The late Justice Afreh, in his ruling in the Quality Grain trial fell upon an old law in the statute books to jail Dr. Sipa Yankey, Mr. Kwame Peprah and Mr. Ibrahim Adams even though he claimed they were neither guilty of stealing nor of corruption.

Justice Henrietta Abban, in the Republic Vrs Tsatsu Tsikata brought trial to an abrupt end and pronounced a strange judgment that left judicial watchers bewildered and many Ghanaians suspicious (of the judiciary).

In the Appointment of a substantive Chief Justice after Chief Justice Paul Acquah passed away, President Kufuor by-passed four senior Supreme Court Judges, Kpegah, Atuguba and Sofia Akufo to nominate Justice Georgina Wood for appointment. She was virtually endorsed by an Appointments Committee of Parliament dominated by the NPP.

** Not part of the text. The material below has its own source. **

Calculated properties

GeI3 (R-3), biaxial ε∥ = +3%, (10-10) plane; PBEsol+D3; theoretical bandgap energy: 1.42 eV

Chief Justice Georgina Wood added fuel to fire when she empanelled a High Court to sit on Christmas day, December 25, 2008 to try NDC activists alleged to have flouted electoral rules. She again illegally empanelled a court on January 1, 2009, a statutory public holiday to hear a motion by her brother-in-law, Atta Akyea and some NPP big-wigs seeking an injunction on the declaration of results from the Tain Constituency which will amount to announcing the next President of Ghana, an action that would have led to a constitutional crisis and lead the nation into chaos.

Recent rulings by some judges, regarded as bogus by many as well as the behaviour of Justice Anthony Oppong of an Accra Fast Track High Court have further fuelled the notion that the judiciary is largely pro-NPP. It is this notion that Kweku Baako sought to erase hence his publication of a totally mischievous story aimed at misleading Ghanaians.